If you build it, they will come

Over the last few weeks, in the midst of a slew of conferences, U.S. and international politics were on the center stage of the carbon market arena. The Navigating the North American Carbon World conference in San Diego and Carbon TradeEx conference in Washington, DC were awash with analysis of the Waxman-Markey draft U.S. climate legislation (see Pew's Digest of the American Clean Energy and Security Act of 2009).
While many details are certain to be changed in later iterations of the bill, there are several general lessons for the U.S. pre-compliance scene from the Waxman-Markey draft:
• Offsets will be allowed into a federal cap-and-trade scheme, and certain early actor voluntary offset purchases will receive compliance credit (though likely at a discounted rate).• Forestry activities (especially those involving reduced deforestation in developing countries) will be eligible offset project types, but it will be a couple of years before we know for certain which activities will be compliance offset-worthy. • The EPA will likely oversee the cap-and-trade program (giving a nod to the EPA Climate Leaders voluntary offset purchase guidance) • The California Climate Action Registry and Regional Greenhouse Gas Initiative are likely “best bets” for US pre-compliance buyers or project developers looking to sell to US pre-compliance buyers.
Across the pond, climate negotiators met in Bonn from March 29 through April 8 to continue negotiations on a Kyoto successsor treaty. The meeting was noteworthy in that it was the first meeting to host a workshop on agriculture (largely neglected in the Kyoto markets). Select developing countries (including Argentina, Mexico, and South Africa) also agreed to shoulder more of the global reduction burden than they have.

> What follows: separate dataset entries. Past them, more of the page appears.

Trigonal SrGeBr from first principles

SrGeBr was modelled from SrCF (C2/m) by replacing C by Ge, then replacing F by Br.

Method
The geometry is from r2SCAN (our DFT code, 500 eV cutoff) under symmetry constraints. Values from the hybrid HSE06 (our DFT code), PBEsol (our DFT code) and the machine-learned potential PET-MAD-S 1.6 follow a separate relaxation.

Computing times, on virtual CPUs of a shared AMD EPYC server
Method | k-points | One run
r2SCAN (our DFT code) | 6×6×6 | 36 s on 1 CPU
r2SCAN (VASP) | 6×6×6 | not given
PBEsol (our DFT code) | 6×6×6 | 26 s on 1 CPU
M11-L (VASP) | 6×6×6 | not given
r2SCAN+rVV10 (our DFT code) | 6×6×6 | 28 s on 1 CPU
HISS (our DFT code) | 4×4×4 | 43 s on 2 CPUs
HSE06 (our DFT code) | 4×4×4 | 41 s on 2 CPUs
PET-MAD-S 1.6 | n/a | under 1 s on 1 CPU
One run is the wall time to compute the 6-atom cell from scratch, at fixed geometry with those k-points, plus any analysis of its bands, orbitals and charges, which differs between methods. Semilocal runs correct the energies, forces and stresses of HISS (our DFT code) and HSE06 (our DFT code) for a coarse k-mesh, and a single run's time leaves them out.

An atom moved by 1.4 Å as the cell relaxed, so its bonds may not be those that it was built with. The cell's proportions changed by 42% as it relaxed. The formation energy's elemental references include the Br2 molecule. The HSE06 k-mesh is coarse, which can put its gap about 0.1 eV off. A review of the runs doubts the volume per atom from PBEsol (our DFT code), as the cell may not be fully relaxed.

Structure
The crystal is trigonal (R-3m). Its primitive cell in extended XYZ format, in Å:
6
Lattice="3.6847 -2.1396 -0.395 3.6847 2.1396 -0.395 -1.198 0 12.0027" pbc="T T T"
Ge 2.507 0 0.21
Ge 3.664 0 11.003
Br 0.808 0 7.54
Br 5.363 0 3.673
Sr 0.267 0 2.491
Sr 5.904 0 8.721

Sr has 3 Br at 3.01 and 3 Ge at 3.20 Å.

Stability
At 0 K, r2SCAN finds no imaginary vibration at the zone centre, though PBEsol finds almost no stiffness against one strain.

Properties
Band gap (eV): r2SCAN gives 0.00, HSE06 gives 0.21, PBEsol gives 0.00
Formation energy (eV/atom): r2SCAN gives −1.496, HSE06 gives −1.382, PBEsol gives −1.356, PET-MAD-S 1.6 gives −1.508
Volume per atom (Å³): r2SCAN gives 31.20, HSE06 gives 32.41, PBEsol gives 33.18, PET-MAD-S 1.6 gives 30.89
Bulk modulus (GPa): PET-MAD-S 1.6 gives 19
Shear modulus (GPa): PET-MAD-S 1.6 gives 11
Debye temperature from elasticity (K): PET-MAD-S 1.6 gives 169

It has no band gap in r2SCAN.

However, countries are still dragging their feet on emissions reduction targets to set in the medium or long-term, causing many to feel that this meeting was largely "more of the same."

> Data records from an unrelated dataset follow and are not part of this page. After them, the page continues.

Crystal record: Cu4Al3GaO8 (P-3m1)

Cu4Al3GaO8 was derived from Cu4In3GaO8 (P-3m1; itself made from CuInO2 by substitution) by replacing In by Al.

How was it computed?
Structure relaxed by PBEsol in the program Quantum ESPRESSO. Also run on that structure: BLYP+U (VASP; U = 4 eV on Cu d) and local-orbital PBE+U (SIESTA; U = 4.5 eV on Cu 3d). Relaxed separately: the machine-learned potential MACE-MPA-0.

Computing times, on virtual CPUs of a shared server
Method | k-points | One run
PBEsol (Quantum ESPRESSO) | 10×10×1 | 1.9 min on 6 CPUs
BLYP+U (VASP) | 10×10×1 | not given
PBE+U (SIESTA) | 10×10×1 | not given
MACE-MPA-0 | n/a | under 1 s on 1 CPU
One run is the wall time to compute the 16-atom cell from scratch, at fixed geometry with those k-points, plus any analysis of its bands, orbitals and charges, which differs between methods.

Where are the atoms?
data_Cu4Al3GaO8
_symmetry_space_group_name_H-M 'P-3m1'
_symmetry_Int_Tables_number 164
_cell_length_a 2.877
_cell_length_b 2.877
_cell_length_c 22.653
_cell_angle_alpha 90
_cell_angle_beta 90
_cell_angle_gamma 120
loop_
_atom_site_label
_atom_site_fract_x
_atom_site_fract_y
_atom_site_fract_z
O1 0.6667 0.3333 0.2058
O2 0.6667 0.3333 0.0423
O3 0.3333 0.6667 0.2905
O4 0.3333 0.6667 0.4538
Cu1 0.6667 0.3333 0.1241
Cu2 0.3333 0.6667 0.3722
Ga1 0 0 0.5
Al1 0 0 0.2482
Al2 0 0 0

Al has 6 O at 1.92 Å; Ga has 6 O at 1.96 Å.

What does the calculation predict?
Property | Method and value
Band gap (eV) | PBEsol gives 1.51, BLYP+U gives 1.96, PBE+U gives 1.75
Formation energy (eV/atom) | PBEsol gives −1.929, MACE-MPA-0 gives −2.014
Volume per atom (Å³) | PBEsol gives 10.15, MACE-MPA-0 gives 10.58
Bulk modulus (GPa) | MACE-MPA-0 gives 159
Harmonic-mean electron mass (m_e) | BLYP+U gives 0.691

In PBEsol the gap is indirect; the valence edge is mainly Cu d.

What is known of its stability?
At 0 K, MACE-MPA-0 finds no imaginary vibration in a supercell of 64 atoms.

Trigonal HfZr4VN6 from first principles

HfZr4VN6 was modelled from HfTi4VN6 (P3m1; itself made from TiN by substitution) by replacing Ti by Zr.

Method
r2SCAN: meta-GGA DFT (our DFT code), gave the structure
HSE06: hybrid DFT (our DFT code), at the r2SCAN geometry
PBEsol: plane-wave DFT (our DFT code), relaxed for itself

Computing times, on virtual CPUs of a shared AMD EPYC server
Method | k-points | One run
r2SCAN (our DFT code) | 12×12×2 | 71 s on 1 CPU
r2SCAN (GPAW) | 12×12×2 | not given
PBEsol (our DFT code) | 12×12×2 | 32 s on 1 CPU
TPSS (VASP) | 12×12×2 | not given
HSE06 (our DFT code) | 11×11×2 | 51 s on 6 CPUs
PBEsol+DMFT (w2dynamics) | 12×12×2 | not given
One run is the wall time to compute the 12-atom cell from scratch, at fixed geometry with those k-points, plus any analysis of its bands, orbitals and charges, which differs between methods. DMFT's k-points and times are for primitive cells, which can have fewer atoms, and one run covers its bands and all the iterations of its loop.

The properties listed below are for a state without spin. A further run found that under PBEsol a magnetic state lies lower, so the missing moment comes from the set-up and isn't that functional's prediction. Bulk HfZr4VN6 was computed without spin, since parallel spins gain little or nothing in it. At its relaxed geometry under PBEsol, an antiparallel start keeps its moments and ends about 15 meV per magnetic atom lower, so the moment, gap and stability given are not the ground state's. HSE06 tends to make a metal's bands too wide and its moments too large, so a GGA is often nearer to measurement. The density of states is a broadened average over interpolated bands, and can be 20% or more from the value at the Fermi level itself.

Properties
Property | Method and value
Formation energy (eV/atom) | r2SCAN gives −1.768, PBEsol gives −1.761
Volume per atom (Å³) | r2SCAN gives 11.42, PBEsol gives 11.17
Bulk modulus (GPa) | PBEsol gives 276
Density of states within 0.4 eV of E_F (states/eV per atom) | r2SCAN gives 0.44, HSE06 gives 0.36, PBEsol gives 0.45
Shear modulus (GPa) | PBEsol gives 160
Debye temperature from elasticity (K) | PBEsol gives 646

It has no band gap in r2SCAN, and the states at the Fermi level are mainly Zr d and V d. It has none in HSE06 either. Dynamical mean-field theory (PBEsol+DMFT in w2dynamics; U = 5.8 eV and J = 0.64 eV on V d; a static U of 6 eV on N p) describes the paramagnet at 600 K. Such results depend on U and J, and some true Mott insulators stay metals. The paramagnet is a bad metal, in which d electrons of V scatter too strongly to form quasiparticles, so it has no mass enhancement. It has unscreened d moments of up to 1.9 μB.

Stability
At 0 K, PBEsol finds an imaginary vibration in a supercell of 600 atoms, which may only come from too few k-points.

Structure
data_HfZr4VN6
_symmetry_space_group_name_H-M 'P3m1'
_symmetry_Int_Tables_number 156
_cell_length_a 3.2
_cell_length_b 3.2
_cell_length_c 15.46
_cell_angle_alpha 90
_cell_angle_beta 90
_cell_angle_gamma 120
loop_
_atom_site_label
_atom_site_fract_x
_atom_site_fract_y
_atom_site_fract_z
N1 0.6667 0.3333 0.0933
N2 0 0 0.239
N3 0.3333 0.6667 0.407
N4 0.6667 0.3333 0.5811
N5 0 0 0.7572
N6 0.3333 0.6667 0.9228
Zr1 0 0 0.0125
Zr2 0.6667 0.3333 0.3206
Zr3 0 0 0.4956
Zr4 0.3333 0.6667 0.6673
V1 0.3333 0.6667 0.1653
Hf1 0.6667 0.3333 0.8383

Computed properties of Ag3Cu3Al2 (Pmm2)

This crystal was built from Ag3Cu3Sn2 (Pmm2; itself made from Ag3Sn by substitution) by replacing Sn by Al.

Method
We optimised the atoms and lattice with plane-wave PBE in VASP, keeping the symmetry. For comparison we relaxed it with the machine-learned potential PET-OMat-S.

Computing times, on virtual CPUs of a shared server
Method | k-points | One run
PBE (VASP) | 8×6×7 | 3.6 min on 1 CPU
PET-OMat-S | n/a | under 1 s on 1 CPU
One run is the wall time to compute the 8-atom cell from scratch, at fixed geometry with those k-points, plus any analysis of its bands, orbitals and charges, which differs between methods.

The density of states is a broadened average over interpolated bands, and can be 20% or more from the value at the Fermi level itself.

Structure
data_Ag3Cu3Al2
_symmetry_space_group_name_H-M 'Pmm2'
_symmetry_Int_Tables_number 25
_cell_length_a 4.394
_cell_length_b 5.601
_cell_length_c 4.858
_cell_angle_alpha 90
_cell_angle_beta 90
_cell_angle_gamma 90
loop_
_atom_site_label
_atom_site_fract_x
_atom_site_fract_y
_atom_site_fract_z
Cu1 0 0.5 0.362
Cu2 0 0.2666 0.8274
Ag1 0.5 0 0.6661
Ag2 0.5 0.2551 0.1646
Al1 0 0 0.3197
Al2 0.5 0.5 0.6683

Properties
Property | Method and value
Formation energy (eV/atom) | PBE gives −0.059, PET-OMat-S gives −0.061
Volume per atom (Å³) | PBE gives 14.95, PET-OMat-S gives 14.85
Bulk modulus (GPa) | PET-OMat-S gives 109
Density of states at E_F (states/eV per atom) | PBE gives 0.32

It has no band gap in PBE.

Stability
At 0 K, PET-OMat-S finds it unstable, with imaginary vibration in a supercell of 64 atoms (down to 31i cm⁻¹).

As policy makers wrestle at the drawing board with a mantra of ‘if we build it they will come,’ major voluntary market infrastructure providers continue to launch new partnerships and products aimed at reducing confusion and increasing transparency in the voluntary markets (as well as trying to gain an edge on the steep competition among standards, registries, and exchanges).
Since last month's launch of the Voluntary Carbon Standard's (VCS) Project Database, the three registries endorsed by VCS (APX, TZ1, and Caisse de Depots) have already issued millions of VCS-certified credits, known as VCUs. World Energy announced that its World Green Exchange has taken on a new feel, operating less exclusively as an auction house and more as a “virtual shopping mall” for carbon commodities. The American Carbon Registry announced that it has linked with TZ1 “to stimulate the market for trading U.S. pre-compliance and global voluntary market offsets.”